THE SOFTWARE IS PROVIDED "AS IS", WITHOUT WARRANTY OF ANY KIND, EXPRESS OR
IMPLIED, INCLUDING BUT NOT LIMITED TO THE WARRANTIES OF MERCHANTABILITY,
FITNESS FOR A PARTICULAR PURPOSE AND NONINFRINGEMENT. IN NO EVENT SHALL THE
AUTHORS OR COPYRIGHT HOLDERS BE LIABLE FOR ANY CLAIM, DAMAGES OR OTHER
LIABILITY, WHETHER IN AN ACTION OF CONTRACT, TORT OR OTHERWISE, ARISING FROM,
OUT OF OR IN CONNECTION WITH THE SOFTWARE OR THE USE OR OTHER DEALINGS IN
THE SOFTWARE.
*/
var _ = require("underscore")._,
Tokenizer = require('../tokenizers/regexp_tokenizer').WordTokenizer,
tokenizer = new Tokenizer(),
stopwords = require('../util/stopwords').words,
fs = require('fs');
function buildDocument(text, key) {
var stopOut;
if(typeof text === 'string') {
text = tokenizer.tokenize(text.toLowerCase());
stopOut = true;
} else if(!_.isArray(text)) {
stopOut = false;
return text;
}
return text.reduce(function(document, term) {
// next line solves https://github.com/NaturalNode/natural/issues/119
if(typeof document[term] === 'function') document[term] = 0;
if(!stopOut || stopwords.indexOf(term) < 0)

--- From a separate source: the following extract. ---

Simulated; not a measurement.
{"formula": "BaZrTe3", "space_group": "Pnma", "property": "refractive index and optical absorption", "method": {"name": "r²SCAN with spin–orbit coupling, by independent particles, with the shift that would give HSE06's gap without the coupling, and without excitons, local fields or phonons", "program": "dft", "known_error": "In our tests it missed 15 measured gaps of compounds of Tl, Pb or Bi by 0.4 eV on average, mostly too low, and eight refractive indices were 4% too high."}, "notes": ["Each transition is smeared by 0.1 eV, which limits how well an onset is placed.", "The remaining notes are on the crystal's structure and ground state.", "The ground state's band edges weren't searched for again with spin–orbit coupling, so its gap with that may be too wide. The ground state's two gaps alone don't show whether spin–orbit coupling has inverted the bands."], "caution": "The crystal's structure or ground state is in some doubt; see the notes after the results.", "values": {"refractive_index_at_long_wavelengths": 4.8, "electronic_permittivity": 23.0, "refractive_index_at_589_nm": 3.65, "refractive_index_at_589_nm_by_polarisation": {"along a": 3.33, "along b": 3.99, "along c": 3.59}, "birefringence_at_long_wavelengths": 2.627, "birefringence_at_589_nm": 0.667, "abbe_number": null, "onset_of_direct_absorption_at_1_per_μm_eV": 0.28, "onset_above_band_gap_eV": 0.05, "onset_of_direct_absorption_at_10_per_μm_eV": 1.49, "direct_absorption_at_589_nm_per_μm": 30, "efficiency_of_an_ideal_solar_cell_0.5_μm_thick_by_direct_absorption_percent": 2.2}, "structure": {"cell": {"a": 9.717, "b": 4.301, "c": 16.042}, "sites": [["Ba", "4c", 0.0661, 0.25, 0.1742], ["Zr", "4c", 0.3377, 0.25, 0.9422], ["Te", "4c", 0.2121, 0.25, 0.7841], ["Te", "4c", 0.3368, 0.25, 0.5062], ["Te", "4c", 0.4719, 0.25, 0.1081]], "relaxed_in": "r²SCAN+rVV10", "starting_structure": "a calculated one from the Alexandria database"}, "ground_state": {"method": "r²SCAN+rVV10", "program": "dft", "energy_above_hull_meV_per_atom": 0, "magnetic_order": "none"}, "notes_on_the_results": {"notes": ["Every transition is moved up by 0.11 eV, which without the coupling would make the least direct gap 0.35 eV, as in HSE06. The coupling narrows r²SCAN's least direct gap by 0.07 eV, to 0.17 eV, which the shift makes 0.28 eV. It narrows r²SCAN's band gap by 0.09 eV, and the same change turns the 0.31 eV in HSE06 into 0.23 eV.", "The polarisations' onsets lie close together: their spread, from where one reaches 1 per μm to where all do, is 0.05 eV.", "Up to 7 eV, the mean ε₂, smoothed by 0.1 eV, has peaks of 15 at 0.3 eV, 11 at 2.2 eV and 8.9 at 5.4 eV.", "Light of 589 nm lies above the direct gap, so the index there is the real part of a complex one, which we haven't tested and which can change fast with the wavelength. The mean index doesn't rise from 656 nm to 486, where it is 3.65 and 2.94, so it has no Abbe number.", "Sunlight (AM1.5G) offers 69.0 mA/cm² above the band gap of 0.23 eV, of which a film 500 nm thick on a mirror, with no reflection at its front, absorbs 68.8. With only the radiative loss of a perfect absorber with that gap, a film's efficiency would be 2.2%.", "Without the coupling, by the same functional and shift, absorption would reach 1 per μm at 0.35 eV, which is 0.04 eV above its band gap of 0.31 eV; the spread between polarisations would be 0.53 eV; at 589 nm the absorption would be 28 per μm and the index 3.88; a film's efficiency would be 5.5%.", "The onsets share the error of HSE06's gap. In our tests on 27 semiconductors to which it gave under 1 eV, HSE06 missed the measured gap by 0.2 eV on average.", "The remaining notes are on the crystal's structure and ground state.", "In r²SCAN+rVV10, a gap as narrow as this crystal's is often half the real one, or less."]}, "run_times": {"this_property": ["r²SCAN single point, 2 runs (20 atoms): 21 s (16 k-points) and 43 s (60 k-points) on 4 vCPUs (Intel Xeon).", "r²SCAN single point with band energies, 5 runs (20 atoms, 36 k-points): from 18 s (bands at 17 k-points) to 39 s (bands at 61 k-points) on 16 vCPUs (Intel Xeon), summing to 2.3 min.", "HSE06 single point with band energies, 4 runs (20 atoms, 24 k-points): from 39 s to 1.7 min (both of those: bands at 4 k-points) on 32 vCPUs, summing to 5.2 min.", "r²SCAN+SOC single point with band energies (20 atoms, 30 k-points, with a search for the band edges over many further k-points): 2.0 min on 16 vCPUs (Intel Xeon).", "r²SCAN+SOC ground state and band symmetries (20 atoms, 48 k-points): 11 min on 16 vCPUs (Intel Xeon).", "r²SCAN+SOC single point with independent-particle optics (20 atoms, 64 k-points, 512-point k-mesh for the optics, 590 bands): 20 min on 16 vCPUs (Intel Xeon).", "r²SCAN single point with independent-particle optics (20 atoms, 64 k-points, 512-point k-mesh for the optics, 295 bands): 2.9 min on 16 vCPUs (Intel Xeon).", "r²SCAN single point with independent-particle optics (20 atoms, 60 k-points, 30-point k-mesh for the optics, 295 bands, k·p interpolation between the k-points): 5.3 min on 4 vCPUs (Intel Xeon).", "Together these used 13 vCPU-hours."]}}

document[term] = (document[term] ? document[term] + 1 : 1);
return document;
}, {__key: key});
}
function tf(term, document) {
return document[term] ? document[term]: 0;
}
function documentHasTerm(term, document) {
return document[term] && document[term] > 0;
}
function TfIdf(deserialized) {
if(deserialized)
this.documents = deserialized.documents;
else
this.documents = [];
this._idfCache = {};
}
// backwards compatibility for < node 0.10
function isEncoding(encoding) {
if (typeof Buffer.isEncoding !== 'undefined')
return Buffer.isEncoding(encoding);
switch ((encoding + '').toLowerCase()) {
case 'hex':
case 'utf8':
case 'utf-8':
case 'ascii':
case 'binary':
case 'base64':
case 'ucs2':
case 'ucs-2':
case 'utf16le':
case 'utf-16le':
case 'raw':
return true;
}
return false;
}
module.exports = TfIdf;
TfIdf.tf = tf;
TfIdf.prototype.idf = function(term, force) {
// Lookup the term in the New term-IDF caching,
// this will cut search times down exponentially on large document sets.
if(this._idfCache[term] && this._idfCache.hasOwnProperty(term) && force !== true)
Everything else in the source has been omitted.